August 1, 2014 at 6:55 AM
Trenton, NJ – The Christie Administration announced the selection of Stephanie Cardoso, a 5th grade teacher at Martin Luther King Elementary School in Edison, as the Middlesex County Teacher of the Year for the 2014-2015 school years.
Stephanie was one of 22 New Jersey County Teachers of the Year and the State Facility Teacher of the Year. She is in her ninth year of teaching at Martin Luther King Elementary School and holds a Bachelor’s degree in Elementary Education and a Master’s degree in Reading and Literacy. She has spent four years teaching 1st grade and is now in her fifth year of teaching 5th grade.

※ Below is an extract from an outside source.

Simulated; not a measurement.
{"formula": "AlSb", "crystal": "AlSb", "space_group": "F-43m", "property": "how much a point defect lowers the lattice thermal conductivity", "of": {"defect": "Si on Al's site", "site": "4a (0, 0, 0)", "charge": 1, "unpaired_electrons": 0, "guest's_distance_from_that_site_in_r²SCAN_Å": 0.01, "masses_amu": {"Si": 28.1, "Al": 27.0}, "1e20_per_cm3_as_percent_of_the_atoms": 0.3}, "series": ["Defects on Al's site in AlSb, at a charge of +1, as scatterers of heat", "Si on Al's site in AlSb, at each charge, as a scatterer of heat", "Si on Al's site in different crystals, at a charge of +1, as a scatterer of heat"], "method": {"programs": "VASP 6.6.1 for the forces, phono3py 4.13 for three-phonon scattering and the Boltzmann equation, FourPhonon 1.3 for four-phonon scattering, and our own scripts for isotope scattering (by Tamura's formula), relaxations, force constants and T-matrix", "steps": ["The defect's spin and starting structure were taken from a separate search of ours in VASP, among several structures. By that search's energies in r²SCAN, set against HSE06's band edges, this is its stable charge for Fermi levels from 0 to 1.31 eV above the valence-band top, in a gap of 1.76 eV.", "It was relaxed in r²SCAN in supercells of 64 and 216 sites, and from r²SCAN's structure in HSE06 and in PBEsol in 64, each at that method's own lattice constants, in a uniform background charge. Since one k-point can distort a defect in the small supercell, r²SCAN relaxed it there with 4 symmetric ones, and the force that one alone then leaves was taken out of the other two methods' relaxations. Its distances and stretching constants are given for the large supercell in r²SCAN, and for the small one in the other two.", "In each of those, force constants were calculated for the guest and its first neighbours, and for any far-moved or spin-bearing atoms and their neighbours, by moves of ±0.02 Å, with symmetry used for equivalent atoms. In r²SCAN's small supercell that was done for the nearest 17 atoms, out to about the second neighbours, and every method takes the outer ones' part from there. HSE06 and PBEsol take the change from the small supercell to the large one from r²SCAN. Further out, to about 12 Å, the change in the force constants comes from the defect's strain and the pure crystal's third-order constants.", "Each phonon's rate of scattering is the T-matrix's, which holds to all orders for one defect in an endless crystal (after Mingo and others, 2010). It's averaged over the defect's orientations, multiplied by the concentration, and added to the phonon's other rates. Mass and bonds interfere, so their separate parts don't add up to the whole. For long waves the rate goes as the square of the frequency times the density of states. A resonance here is a peak at which the rate is at least five times that law's, and at least twice what the first Born approximation's trend would give. Only the highest peak is tested, and one whose rate is far below the most that a resonant mode can scatter isn't counted. That rule is rough. In a test on about 400 of the weaker peaks that pass it, nine in ten had a channel whose phase shift passes π/2, as a resonant mode's does. But so did most of those that fall just short, so where no clear resonance is found there may still be a resonant mode. A verdict at a band's edge can also depend on our grid of frequencies.", "The pure crystal was relaxed in each method, at 0 K and with no thermal expansion. HSE06's was relaxed in r²SCAN with the hybrid's change in the forces and stress added, as found in a supercell of 64 atoms.", "Its harmonic force constants come from moving each atom by ±0.02 Å, in r²SCAN in a supercell of 216 atoms. HSE06's and PBEsol's are those, plus the method's own difference from r²SCAN in 64 atoms. Each supercell has one k-point, away from Γ, and a cutoff of 420 eV. The dipoles' long-range part has VASP's Born charges in PBEsol, and the electronic permittivity in r²SCAN from our DFT code. It's multiplied by 1.05 in HSE06 and 0.91 in PBEsol, as fitted to their distant force constants.", "Its third- and fourth-order constants were fitted to the forces in small, randomly shaken supercells, in r²SCAN and in PBEsol. HSE06 has no fit of its own. It takes r²SCAN's, with the third order multiplied by 1.04, the ratio of the two methods' cubic forces in one shaken supercell.", "The conductivity is the lattice's alone, with three-phonon, four-phonon and natural isotope scattering, and is a mean over directions unless one is named. Relaxation times were summed over 29,791 wavevectors, with a correction of ours for the longer waves that this mesh misses. That takes the crystal's own rates to fall as the square of the frequency. Against a mesh four times as fine near Γ, in r²SCAN, it put pure Si's conductivity 3% too high, and a strong scatterer's there 8% too high at 1e20 per cm³ and 15 to 19% at 1e21. What the full solution of the Boltzmann equation adds to them was taken as a ratio from 9,261 wavevectors, and the tunnelling between branches was added."], "known_error": "This method missed our pass mark against measurements at 300 K. For 11 impurities that give few free carriers, r²SCAN's added thermal resistivity is typically off by a factor of 1.6, either way, where the mark was 1.5. The worst is off by 2.8, and the conductivity itself typically by 16%. Of 21 pairs of their samples that differ clearly, 16 are in the right order. A twelfth impurity gave no result. It's much worse for dopants that give free carriers. For five in Si, 3C-SiC and GaN, the measured added resistivity is typically four times r²SCAN's, and can be far more, probably because the carriers' own scattering is left out. So these values aren't those of a crystal with that many free carriers. The change in the force constants is cut off beyond the nearest atoms, in every method alike. Against r²SCAN's own forces for a frozen sound wave, on ten dopants, that put the bonds' part of the scattering off by about 10% in the middle of the acoustic band, and by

Stephanie was named ABC World News Person of the Week in June 2013 and a “Teacher Who Makes Magic” in 2014 for her philanthropic endeavors to help her students learn through community service outreach projects.
The County Teachers of the Year were honored at an Orientation Ceremony on July 31 at the Department of Education in Trenton. Teachers had the opportunity to attend short presentations and interact in Q&A sessions with Department of Education personnel about educational initiatives, including New Jersey’s Common Core State Standards, which better prepare children for college and career.
“It’s my pleasure to congratulate all of our County Teachers of the Year and State Facility Teacher of the Year for 2014-15,” said Acting Education Commissioner David Hespe. “These are model teachers who represent diverse content areas and grade levels. This award is a tribute to their talent, dedication, professionalism, and success with our students. Each year they serve as part of a valuable corps of teacher-leaders who can inspire all of us.”
County Teachers of the Year are selected at the county level by panels representing a cross-section of administrators, teachers, parents, and county education association representatives convened by the executive county superintendants of schools.
A state-level panel of educators will select New Jersey’s State Teacher of the Year based on a written application, video submission, and interviews with the top five finalists. The State Teacher of the Year will be announced at the State Board of Education’s October meeting, and will go on to represent New Jersey at the National Teacher of the Year competition.
“For a school to have one of its educators named as County Teacher of the Year is a great honor. It is a huge community relations bonus,” said Diane Cummins, Assistant Superintendent for Curriculum and Instruction in the Clearview Regional High School District. As the 2003-04 State Teacher of the Year, she has remained involved in the program at the local, county and state levels. “Having a Teacher of the Year showcases the professional staff’s accomplishments and opens many doors of opportunity to educational initiatives and programs,” she said.
The National Teacher of the Year Program, of which the County Teacher of the Year program is a part, began in 1952 and continues as the oldest, most prestigious national honors program that focuses public attention on excellence in teaching. It is implemented by the Chief Council of State School Officers (CCSSO). New Jersey signed on with CCSSO to implement the New Jersey Teacher of the Year program in 1969.